The memo says extremists are failing to enlist support inside the country, and have been unable to scare the Americans into leaving. It even laments Iraq's lack of mountains in which to take refuge.

Yet mounting an attack on Iraq's Shiite majority could rescue the movement, according to the document. The aim, the document contends, is to prompt a counterattack against the Arab Sunni minority.

Such a "sectarian war" will rally the Sunni Arabs to the religious extremists, the document argues. It says a war against the Shiites must start soon — at "zero hour" — before the Americans hand over sovereignty to the Iraqis. That is scheduled for the end of June.

The American officials in Baghdad said they were confident the account was credible and said they had independently corroborated Mr. Zarqawi's authorship. If it is authentic, it offers an inside account of the insurgency and its frustrations, and bears out a number of American assumptions about the strength and nature of religious extremists — but it also charts out a battle to come.

The document would also constitute the strongest evidence to date of contacts between extremists in Iraq and Al Qaeda. But it does not speak to the debate about whether there was a Qaeda presence in Iraq during the Saddam Hussein era, nor is there any mention of a collaboration with Hussein loyalists.

Yet other interpretations may be possible, including that it was written by some other insurgent, but one who exaggerated his involvement.

Still, a senior United States intelligence official in Washington said, "I know of no reason to believe the letter is bogus in any way." He said the letter was seized in a raid on a known Qaeda safe house in Baghdad, and did not pass through Iraqi groups that American intelligence officials have said in the past may have provided unreliable information.

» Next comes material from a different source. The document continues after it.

DFT results

wurtzite-kesterite CZSiS
functional: an optimally tuned hybrid (PBE-based, with a spin-orbit correction)
theoretical smallest vertical gap minus fundamental gap at the optimally tuned hybrid level: 0.00 eV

Without providing further specifics, the senior intelligence officer said there was additional information pointing to the idea that Al Qaeda was considering mounting or had already mounted attacks on Shiite targets in Iraq.

"This is not the only indication of that," the official said. The intercepted letter also appears to be the strongest indication since the American invasion last March that Mr. Zarqawi remains active in plotting attacks, the official said.

According to the American officials here, the Arabic-language document was discovered in mid-January when a Qaeda suspect was arrested in Iraq. Under interrogation, the Americans said, the suspect identified Mr. Zarqawi as the author of the document. The man arrested was carrying it on a CD to Afghanistan, the Americans said, and intended to deliver it to people they described as the "inner circle" of Al Qaeda's leadership. That presumably refers to Osama bin Laden and his deputy, Dr. Ayman al-Zawahiri.

The Americans declined to identify the suspect. But the discovery of the disc coincides with the arrest of Hassan Ghul, a Pakistani described by American officials at the time as a courier for the Qaeda network. Mr. Ghul is believed to be the first significant member of that network to have been captured inside Iraq.

The document is written with a rhetorical flourish. It calls the Americans "the biggest cowards that God has created," but at the same time sees little chance that they will be forced from Iraq.